* WORK TASK *
Please print every record that follows, keeping each one exactly as it is.

[Data records]
::::
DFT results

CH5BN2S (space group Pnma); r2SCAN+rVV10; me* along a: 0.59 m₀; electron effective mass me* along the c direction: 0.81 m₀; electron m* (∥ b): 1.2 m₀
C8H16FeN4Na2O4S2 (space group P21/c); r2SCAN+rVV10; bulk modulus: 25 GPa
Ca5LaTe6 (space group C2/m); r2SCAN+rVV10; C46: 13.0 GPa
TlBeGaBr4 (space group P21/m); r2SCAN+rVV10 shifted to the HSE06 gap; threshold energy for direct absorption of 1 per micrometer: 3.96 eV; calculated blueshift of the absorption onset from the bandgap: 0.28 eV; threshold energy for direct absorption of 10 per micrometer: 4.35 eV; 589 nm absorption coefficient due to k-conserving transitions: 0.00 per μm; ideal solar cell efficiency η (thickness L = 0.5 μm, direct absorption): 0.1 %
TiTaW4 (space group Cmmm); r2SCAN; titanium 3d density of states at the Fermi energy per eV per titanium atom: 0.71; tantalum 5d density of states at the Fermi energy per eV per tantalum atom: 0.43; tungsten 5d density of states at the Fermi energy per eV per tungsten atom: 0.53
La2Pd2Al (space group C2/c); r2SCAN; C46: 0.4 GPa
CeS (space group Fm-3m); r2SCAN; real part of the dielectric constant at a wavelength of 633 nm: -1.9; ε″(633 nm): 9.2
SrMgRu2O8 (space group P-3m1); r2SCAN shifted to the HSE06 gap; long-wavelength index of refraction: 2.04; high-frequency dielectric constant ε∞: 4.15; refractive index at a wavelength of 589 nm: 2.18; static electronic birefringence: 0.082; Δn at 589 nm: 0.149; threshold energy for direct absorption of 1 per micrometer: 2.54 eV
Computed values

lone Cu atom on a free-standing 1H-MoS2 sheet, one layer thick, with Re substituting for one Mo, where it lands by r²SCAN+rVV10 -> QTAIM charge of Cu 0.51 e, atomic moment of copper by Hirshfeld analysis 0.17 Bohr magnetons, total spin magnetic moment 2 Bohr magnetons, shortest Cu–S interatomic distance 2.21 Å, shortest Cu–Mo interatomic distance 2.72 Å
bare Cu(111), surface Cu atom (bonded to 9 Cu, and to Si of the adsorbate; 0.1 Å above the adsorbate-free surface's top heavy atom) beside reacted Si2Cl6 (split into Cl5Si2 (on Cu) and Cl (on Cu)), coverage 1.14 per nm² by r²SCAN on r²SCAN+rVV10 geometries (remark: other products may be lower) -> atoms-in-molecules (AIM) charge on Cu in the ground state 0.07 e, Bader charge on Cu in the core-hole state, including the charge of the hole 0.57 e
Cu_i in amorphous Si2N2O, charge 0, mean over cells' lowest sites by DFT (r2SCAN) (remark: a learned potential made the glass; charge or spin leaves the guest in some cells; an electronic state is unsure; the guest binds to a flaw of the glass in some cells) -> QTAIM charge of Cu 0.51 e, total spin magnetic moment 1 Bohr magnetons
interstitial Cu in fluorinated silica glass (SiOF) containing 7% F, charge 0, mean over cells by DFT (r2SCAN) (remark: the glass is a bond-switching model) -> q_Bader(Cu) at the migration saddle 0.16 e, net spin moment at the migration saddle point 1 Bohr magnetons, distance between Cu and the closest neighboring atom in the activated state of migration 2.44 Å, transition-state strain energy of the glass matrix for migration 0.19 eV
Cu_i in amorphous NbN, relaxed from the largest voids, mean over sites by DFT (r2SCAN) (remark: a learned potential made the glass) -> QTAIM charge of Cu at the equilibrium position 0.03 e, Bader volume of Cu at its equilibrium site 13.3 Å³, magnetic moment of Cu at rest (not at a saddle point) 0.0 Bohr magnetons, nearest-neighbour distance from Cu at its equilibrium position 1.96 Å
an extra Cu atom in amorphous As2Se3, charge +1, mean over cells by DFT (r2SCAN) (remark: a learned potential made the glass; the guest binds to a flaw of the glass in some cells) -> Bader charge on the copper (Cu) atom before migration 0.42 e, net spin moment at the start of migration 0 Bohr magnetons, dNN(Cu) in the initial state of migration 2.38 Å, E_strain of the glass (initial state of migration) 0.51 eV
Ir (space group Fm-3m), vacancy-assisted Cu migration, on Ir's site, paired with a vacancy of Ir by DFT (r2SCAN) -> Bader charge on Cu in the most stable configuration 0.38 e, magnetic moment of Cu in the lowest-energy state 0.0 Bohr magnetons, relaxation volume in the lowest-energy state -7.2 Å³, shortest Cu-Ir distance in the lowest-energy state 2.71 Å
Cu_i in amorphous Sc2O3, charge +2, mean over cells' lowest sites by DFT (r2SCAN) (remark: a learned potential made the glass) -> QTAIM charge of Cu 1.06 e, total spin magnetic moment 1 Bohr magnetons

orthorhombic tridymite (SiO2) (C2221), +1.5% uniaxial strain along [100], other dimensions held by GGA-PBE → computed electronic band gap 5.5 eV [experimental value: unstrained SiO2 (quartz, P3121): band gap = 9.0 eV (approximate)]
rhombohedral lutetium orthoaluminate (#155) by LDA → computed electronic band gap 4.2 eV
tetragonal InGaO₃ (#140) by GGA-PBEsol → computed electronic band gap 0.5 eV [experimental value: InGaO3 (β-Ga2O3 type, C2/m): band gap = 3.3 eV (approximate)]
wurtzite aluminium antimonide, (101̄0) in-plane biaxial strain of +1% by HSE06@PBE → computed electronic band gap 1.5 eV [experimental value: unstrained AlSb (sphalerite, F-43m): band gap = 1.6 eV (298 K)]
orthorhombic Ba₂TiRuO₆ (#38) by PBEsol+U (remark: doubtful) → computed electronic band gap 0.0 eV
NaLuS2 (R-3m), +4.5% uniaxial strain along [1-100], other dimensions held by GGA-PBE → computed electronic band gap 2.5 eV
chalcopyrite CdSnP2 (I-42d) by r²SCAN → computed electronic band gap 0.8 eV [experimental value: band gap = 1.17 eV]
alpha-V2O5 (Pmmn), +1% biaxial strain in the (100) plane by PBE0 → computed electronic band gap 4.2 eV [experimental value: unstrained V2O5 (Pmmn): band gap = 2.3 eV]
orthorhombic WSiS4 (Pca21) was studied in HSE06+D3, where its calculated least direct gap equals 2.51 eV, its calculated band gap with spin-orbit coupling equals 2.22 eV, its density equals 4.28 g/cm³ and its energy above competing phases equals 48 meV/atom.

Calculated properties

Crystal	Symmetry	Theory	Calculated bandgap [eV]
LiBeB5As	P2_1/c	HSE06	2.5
::::
* SOLUTION BELOW *
DFT results

CH5BN2S (space group Pnma); r2SCAN+rVV10; me* along a: 0.59 m₀; electron effective mass me* along the c direction: 0.81 m₀; electron m* (∥ b): 1.2 m₀
C8H16FeN4Na2O4S2 (space group P21/c); r2SCAN+rVV10; bulk modulus: 25 GPa
Ca5LaTe6 (space group C2/m); r2SCAN+rVV10; C46: 13.0 GPa
TlBeGaBr4 (space group P21/m); r2SCAN+rVV10 shifted to the HSE06 gap; threshold energy for direct absorption of 1 per micrometer: 3.96 eV; calculated blueshift of the absorption onset from the bandgap: 0.28 eV; threshold energy for direct absorption of 10 per micrometer: 4.35 eV; 589 nm absorption coefficient due to k-conserving transitions: 0.00 per μm; ideal solar cell efficiency η (thickness L = 0.5 μm, direct absorption): 0.1 %
TiTaW4 (space group Cmmm); r2SCAN; titanium 3d density of states at the Fermi energy per eV per titanium atom: 0.71; tantalum 5d density of states at the Fermi energy per eV per tantalum atom: 0.43; tungsten 5d density of states at the Fermi energy per eV per tungsten atom: 0.53
La2Pd2Al (space group C2/c); r2SCAN; C46: 0.4 GPa
CeS (space group Fm-3m); r2SCAN; real part of the dielectric constant at a wavelength of 633 nm: -1.9; ε″(633 nm): 9.2
SrMgRu2O8 (space group P-3m1); r2SCAN shifted to the HSE06 gap; long-wavelength index of refraction: 2.04; high-frequency dielectric constant ε∞: 4.15; refractive index at a wavelength of 589 nm: 2.18; static electronic birefringence: 0.082; Δn at 589 nm: 0.149; threshold energy for direct absorption of 1 per micrometer: 2.54 eV
Computed values

lone Cu atom on a free-standing 1H-MoS2 sheet, one layer thick, with Re substituting for one Mo, where it lands by r²SCAN+rVV10 -> QTAIM charge of Cu 0.51 e, atomic moment of copper by Hirshfeld analysis 0.17 Bohr magnetons, total spin magnetic moment 2 Bohr magnetons, shortest Cu–S interatomic distance 2.21 Å, shortest Cu–Mo interatomic distance 2.72 Å
bare Cu(111), surface Cu atom (bonded to 9 Cu, and to Si of the adsorbate; 0.1 Å above the adsorbate-free surface's top heavy atom) beside reacted Si2Cl6 (split into Cl5Si2 (on Cu) and Cl (on Cu)), coverage 1.14 per nm² by r²SCAN on r²SCAN+rVV10 geometries (remark: other products may be lower) -> atoms-in-molecules (AIM) charge on Cu in the ground state 0.07 e, Bader charge on Cu in the core-hole state, including the charge of the hole 0.57 e
Cu_i in amorphous Si2N2O, charge 0, mean over cells' lowest sites by DFT (r2SCAN) (remark: a learned potential made the glass; charge or spin leaves the guest in some cells; an electronic state is unsure; the guest binds to a flaw of the glass in some cells) -> QTAIM charge of Cu 0.51 e, total spin magnetic moment 1 Bohr magnetons
interstitial Cu in fluorinated silica glass (SiOF) containing 7% F, charge 0, mean over cells by DFT (r2SCAN) (remark: the glass is a bond-switching model) -> q_Bader(Cu) at the migration saddle 0.16 e, net spin moment at the migration saddle point 1 Bohr magnetons, distance between Cu and the closest neighboring atom in the activated state of migration 2.44 Å, transition-state strain energy of the glass matrix for migration 0.19 eV
Cu_i in amorphous NbN, relaxed from the largest voids, mean over sites by DFT (r2SCAN) (remark: a learned potential made the glass) -> QTAIM charge of Cu at the equilibrium position 0.03 e, Bader volume of Cu at its equilibrium site 13.3 Å³, magnetic moment of Cu at rest (not at a saddle point) 0.0 Bohr magnetons, nearest-neighbour distance from Cu at its equilibrium position 1.96 Å
an extra Cu atom in amorphous As2Se3, charge +1, mean over cells by DFT (r2SCAN) (remark: a learned potential made the glass; the guest binds to a flaw of the glass in some cells) -> Bader charge on the copper (Cu) atom before migration 0.42 e, net spin moment at the start of migration 0 Bohr magnetons, dNN(Cu) in the initial state of migration 2.38 Å, E_strain of the glass (initial state of migration) 0.51 eV
Ir (space group Fm-3m), vacancy-assisted Cu migration, on Ir's site, paired with a vacancy of Ir by DFT (r2SCAN) -> Bader charge on Cu in the most stable configuration 0.38 e, magnetic moment of Cu in the lowest-energy state 0.0 Bohr magnetons, relaxation volume in the lowest-energy state -7.2 Å³, shortest Cu-Ir distance in the lowest-energy state 2.71 Å
Cu_i in amorphous Sc2O3, charge +2, mean over cells' lowest sites by DFT (r2SCAN) (remark: a learned potential made the glass) -> QTAIM charge of Cu 1.06 e, total spin magnetic moment 1 Bohr magnetons

orthorhombic tridymite (SiO2) (C2221), +1.5% uniaxial strain along [100], other dimensions held by GGA-PBE → computed electronic band gap 5.5 eV [experimental value: unstrained SiO2 (quartz, P3121): band gap = 9.0 eV (approximate)]
rhombohedral lutetium orthoaluminate (#155) by LDA → computed electronic band gap 4.2 eV
tetragonal InGaO₃ (#140) by GGA-PBEsol → computed electronic band gap 0.5 eV [experimental value: InGaO3 (β-Ga2O3 type, C2/m): band gap = 3.3 eV (approximate)]
wurtzite aluminium antimonide, (101̄0) in-plane biaxial strain of +1% by HSE06@PBE → computed electronic band gap 1.5 eV [experimental value: unstrained AlSb (sphalerite, F-43m): band gap = 1.6 eV (298 K)]
orthorhombic Ba₂TiRuO₆ (#38) by PBEsol+U (remark: doubtful) → computed electronic band gap 0.0 eV
NaLuS2 (R-3m), +4.5% uniaxial strain along [1-100], other dimensions held by GGA-PBE → computed electronic band gap 2.5 eV
chalcopyrite CdSnP2 (I-42d) by r²SCAN → computed electronic band gap 0.8 eV [experimental value: band gap = 1.17 eV]
alpha-V2O5 (Pmmn), +1% biaxial strain in the (100) plane by PBE0 → computed electronic band gap 4.2 eV [experimental value: unstrained V2O5 (Pmmn): band gap = 2.3 eV]
orthorhombic WSiS4 (Pca21) was studied in HSE06+D3, where its calculated least direct gap equals 2.51 eV, its calculated band gap with spin-orbit coupling equals 2.22 eV, its density equals 4.28 g/cm³ and its energy above competing phases equals 48 meV/atom.

Calculated properties

Crystal	Symmetry	Theory	Calculated bandgap [eV]
LiBeB5As	P2_1/c	HSE06	2.5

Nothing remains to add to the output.